16th Century church in the zocalo in San Andrés Huayápam

Tejate is a beverage traced from Mesoamerican history and created from ingredients found locally: corn, fermented cacao beans, mamey pits (called pixtle after they are toasted and ground) and cacao flowers. Making this traditional drink is labor intensive: toasting the corn, grinding the cacao beans, and then stirring these ingredients together to a consistency that is pourable with the addition of water and a bit of sugar.

Flor de cacao on display during Tejate Fair

Tejate is not only delicious, but also has nutritional value. The Zapotecs, natives to this area of Oaxaca, used tejate in ceremonies, as well as an energy drink for the laborers working across this agricultural region.

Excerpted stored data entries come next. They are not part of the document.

Relaxed structures from a DFT study of F on O's site in amorphous In-Ga-Zn oxide (In:Ga:Zn = 2:1:1)

They can include metastable forms and reference structures, such as a clean host or a free molecule. Learned potentials proposed many of the starting structures, and made any amorphous part.

A periodic cell (Ga18In36O99Zn18), relaxed in r2SCAN:
171
Lattice="12.999 0 0 0 12.999 0 0 0 12.999" pbc="T T T"
O 7.717 7.231 0.008
In 7.613 9.272 0.049
In 6.619 0.5 0.213
Zn 0.797 1.11 0.151
In 10.317 4.604 0.183
O 7.97 11.834 0.286
O 1.403 2.89 0.405
O 9.647 9.499 0.444
O 0.618 10.278 0.481
O 10.974 12.384 0.631
In 3.471 2.529 0.66
In 0.549 4.711 0.76
O 8.402 4.817 0.814
In 2.273 11.671 0.882
In 10.5 1.353 0.956
In 6.544 3.662 0.967
O 4.586 4.352 1.13
In 12.935 8.171 1.101
O 5.343 1.664 1.341
O 11.66 3.237 1.375
O 12.147 6.156 1.442
Ga 8.055 6.452 1.644
Zn 5.466 10.739 1.581
O 8.456 1.048 1.719
Zn 3.665 8.007 1.735
O 0.659 12.834 1.724
O 1.804 7.735 1.939
In 12.162 11.246 1.919
Ga 8.405 12.147 2.076
O 3.851 11.82 2.157
O 7.501 9.049 2.324
O 11.778 9.218 2.439
O 9.607 6.96 2.453
In 9.632 9.121 2.553
O 6.626 11.982 2.576
O 1.601 4.839 2.685
O 2.955 1.956 2.797
O 6.62 6.464 2.835
O 4.77 9.192 2.78
O 9.797 11.317 2.9
Zn 4.659 0.762 2.988
O 7.31 3.767 2.954
O 10.865 1.247 3.096
Zn 1.409 0.729 3.218
Ga 11.791 2.835 3.187
In 11.276 6.162 3.368
Ga 1.715 6.581 3.378
Ga 6.261 8.244 3.47
In 8.171 2.022 3.606
Ga 2.083 3.374 3.665
Zn 3.722 10.71 3.758
O 0.42 2.414 3.986
O 10.928 4.213 3.953
Ga 6.897 5.116 4.146
O 12.466 11.34 4.082
O 6.162 1.403 4.235
O 0.093 6.835 4.172
O 3.205 6.93 4.344
In 10.649 12.612 4.478
O 9.863 8.779 4.636
O 8.568 0.144 4.678
O 4.519 12.251 4.703
In 6.601 12.309 4.68
O 1.88 0.012 4.88
Zn 11.556 9.724 4.908
O 2.53 9.799 4.886
O 5.529 4.493 5.194
O 5.801 7.826 5.201
O 2.743 3.817 5.274
Zn 3.845 5.421 5.339
O 8.154 5.793 5.319
O 8.994 2.697 5.406
O 7.128 10.452 5.481
In 1.106 11.18 5.502
Zn 5.514 2.619 5.592
O 11.013 6.261 5.707
Zn 9.374 7.257 5.755
Ga 3.412 0.043 5.945
Zn 12.972 1.874 5.886
In 3.793 8.396 5.915
In 10.214 4.277 5.964
Ga 12.705 7.004 5.972
Zn 8.878 9.895 5.964
O 10.389 11.101 6
O 11.605 0.537 6.126
O 12.653 8.807 6.207
Zn 6.864 6.871 6.537
In 8.309 1.109 6.578
O 4.214 1.532 6.704
Zn 2.656 2.819 6.912
O 11.892 3.31 6.987
O 6.587 12.688 6.965
O 0.753 6.09 7.117
O 3.836 6.508 7.07
Ga 6.357 10.783 7.129
O 1.259 1.605 7.231
O 6.814 2.445 7.227
O 8.37 8.232 7.179
O 4.879 9.753 7.216
O 2.702 11.883 7.185
O 0.057 11.359 7.317
Ga 11.267 12.063 7.386
O 9.144 4.56 7.726
O 2.363 8.834 7.777
Zn 0.5 9.473 7.806
O 9.697 0.376 7.884
O 6.439 5.527 7.899
Ga 7.43 3.988 8.021
Zn 11.192 1.804 8.072
O 2.581 4.196 8.338
In 0.095 4.542 8.351
In 4.56 4.926 8.409
In 5.55 0.99 8.465
In 2.257 6.862 8.471
In 1.287 12.944 8.476
In 3.5 10.456 8.625
O 7.357 10.543 8.671
O 10.362 10.86 8.695
O 12.164 0.225 8.981
O 5.004 2.966 9.243
O 11.325 5.375 9.163
In 8.442 8.743 9.245
In 8.706 12.107 9.24
O 4.823 12.064 9.297
Ga 9.712 4.508 9.502
O 12.979 9.141 9.598
O 7.338 0.625 9.724
O 2.719 1.002 9.688
O 10.427 2.72 9.695
O 7.868 3.714 9.836
Ga 11.32 9.796 9.821
O 0.547 3.183 9.86
O 0.834 6.256 9.874
Zn 5.363 7.533 9.946
O 1.926 11.374 9.898
O 3.967 6.258 9.975
In 2.62 2.99 10.104
O 10.302 8.309 10.126
O 7.217 7.371 10.212
O 4.83 9.392 10.24
In 11.595 6.684 10.704
In 6.179 11.045 10.707
Ga 11.656 12.83 10.7
In 8.648 1.942 10.809
Zn 5.897 3.335 10.93
O 9.787 12.944 10.936
O 8.19 10.276 11.042
In 3.457 12.621 11.047
In 11.979 2.945 11.139
O 2.408 8.452 11.141
O 9.48 5.548 11.167
O 11.775 11.019 11.204
In 0.992 10.02 11.305
Ga 7.712 6.111 11.524
Ga 1.462 6.933 11.458
O 3.871 3.409 11.687
O 12.433 1.035 11.827
O 6.214 5.073 11.847
O 5.412 12.617 11.836
O 12.057 4.846 12.042
O 12.843 7.783 12.04
Ga 4.038 9.119 11.97
O 3.079 10.727 12.22
O 7.057 2.338 12.254
O 10.037 2.61 12.341
In 9.795 11.229 12.326
In 4.164 5.515 12.411
O 2.049 5.692 12.615
O 2.656 0.511 12.809
O 5.687 9.98 12.784
O 4.336 7.575 12.991

Cs -1.29 0.968 18.567

Cs in place of one O atom (Cs25O23Pb12, charge +1), loosely relaxed in r2SCAN+rVV10:
60
Lattice="-0.2666 -6.2566 10.1535 -0.2585 7.7542 10.0654 -11.6926 6.9849 -0.0667" pbc="T T T"
Cs -10.72 7.56 1.815
Cs -8.805 4.123 1.899
O -8.495 6.729 3.666
O -1.326 0.173 3.785
Pb -2.966 -1.038 4.695
Pb -6.852 5.952 4.735
Cs -10.898 5.586 5.021
Cs -8.94 9.185 5.047
Cs -4.979 2.191 5.092
Pb -1.28 1.795 5.344
O -2.863 0.511 6.286
O -6.742 7.5 6.405
O -11.314 8.078 6.398
O -7.411 1.178 6.45
Cs -4.569 5.795 7.47
Cs -3.059 -3.198 8.149
Cs -9.213 7.159 8.206
Cs -5.101 0.307 8.301
Cs -7.201 3.576 8.306
Cs -10.783 10.691 8.291
Cs -1.316 0.111 8.752
Cs -9.199 0.305 8.77
Pb -2.786 3.462 8.834
Pb -10.945 3.773 8.86
Cs -6.048 8.116 9.218
O -4.623 2.799 9.672
O -8.319 9.809 9.769
O -0.866 -4.198 9.88
O -2.845 5.452 9.946
O -9.295 3.042 10.151
O -10.783 5.591 10.199
O -1.284 2.886 10.328
O -11.318 12.762 10.331
O -3.526 -1.189 10.372
O -6.955 -1.083 10.412
O -7.507 5.907 10.371
Pb -5.174 -2.231 11.249
Pb -9.06 4.897 11.427
Pb -1.246 4.872 11.411
Cs -3.002 8.312 11.417
Cs -10.869 8.325 11.538
Cs -7.026 1.502 11.638
Cs -5.12 4.906 11.786
Cs -3.306 1.332 11.86
Cs -1.245 -2.245 11.986
Cs -7.271 8.477 12.341
O -4.849 7.522 13.624
O -0.883 0.421 13.753
O -9.369 7.801 14.005
O -5.466 0.962 14.056
Cs -3.156 -0.755 14.696
Pb -11.015 6.693 14.966
Cs -1.464 2.884 15.066
Cs -7.156 6.355 15.285
Pb -9.342 9.57 15.374
Pb -5.458 2.56 15.564
O -10.967 8.431 16.362
O -3.764 1.853 16.661
Cs -1.413 1.023 18.399
Pb -7.349 5.024 18.946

The ingredients for Tejate may be traditional, but serving the beverage includes tradition and performance. Huge clay pots are put into service to mix the tejate. Small gourds (jicamas) are used to serve the beverage, sometimes decoratively painted or carved.

Pouring the tejate has aspects of performance art, where the most practiced servers pour from a great distance, never spilling a drop.

The performance of pouring

If you find yourself in Oaxaca, don’t hesitate to try tejate. If you can’t attend the Tejate Fair on Palm Sunday, you can find the beverage in many of Oaxaca’s markets.